Cheating Is the Best Way to Reach Big Goals (Let Us Explain)

The problem with long-term goals is usually short-term failure.

Say you want to lose weight or save a substantial amount of money. Doing so will probably take years, but the first step is to break down that audacious goal into more short-term aims. You might vow to exercise a certain amount each week or to set aside a certain percentage of each paycheck.

So far, so sensible, but what happens when you miss a few of those intermediary goals: You let your gym-going slide over the holidays, for example, or emergencies get in the way and you miss your saving target?
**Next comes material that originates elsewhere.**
| Formula | Case | Method | Remark | Shortest Mo-O bond distance [Å] | Longest Mo-O bond distance [Å] | Shortest Mo–Mo bond [Å] | Maximum Mo–Mo bond length [Å] | Surface–adsorbate Mo–Cl bond length [Å] |
|---|---|---|---|---|---|---|---|---|
| Mo(110)-(2×1) with 0.5 ML of O in threefold hollow sites | surface Mo atom (bonded to 2 O and 10 Mo, and to Cl of the adsorbate; 1.1 Å below the adsorbate-free surface's top heavy atom) beside reacted SiH2Cl2 (split into ClH2Si (on O) and Cl (on Mo)), coverage = 0.89/nm2 | r2SCAN+rVV10 | other products may be lower | 2.04 | 2.22 | 2.68 | 3.17 | 2.55 |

The short answer is, you get discouraged and, if you’re like a lot of people, you give up even though you’ve made significant strides toward the big life change you’ve been dreaming of. Is there any way around this tendency of short-term slip-ups to sabotage long-term goals?

Yup, suggests recent research. The answer, apparently, is to cheat more.

The Magical Power of a Little Wiggle Room

The new study from Marissa Sharif, a doctoral candidate at the University of California, Los Angeles, and colleagues compared two approaches to truly big goals. In one, participants were given a strict plan to reach their desired outcome. In the other, they were given an even more ambitious plan but told they had a little wiggle room.

For instance, those looking to lose weight might be assigned seven gym sessions and a certain healthy diet, but were also given an allowance of two “skip days” where they could miss their allotted exercise when life got out of hand, and 500 “emergency calories” to occasionally indulge past the limits of their diet plan.

Who did better? Not the folks with the more modest initial aims. Instead, those who aimed the highest but cheated a little were the best off in the end.

“Setting more ambitious goals (seven days a week) yet letting people off the hook (two skip days) in an emergency provides the best of both worlds. The goal remains attainable while still stretching people and effectively putting a cost on using the reserve,” explains an INSEAD Knowledge write-up of the results. Plus, “the ‘emergency reserve’ labeling makes a person feel guilty about using it and, hence, he or she will resist dipping into it unless necessary.”

The takeaway here is useful for aiming to make big, bold life changes. Rather than compromise on the scale of your goals, science suggests you aim as high as possible, but build a little room to cheat into your plans.

Humans, after all, are fired up by big projects, but demoralized by little failures. This approach lets you tap into the former without being derailed by the latter.

Could you think bigger about any of your goals if you gave yourself a little more wiggle room on the road to actually achieving them?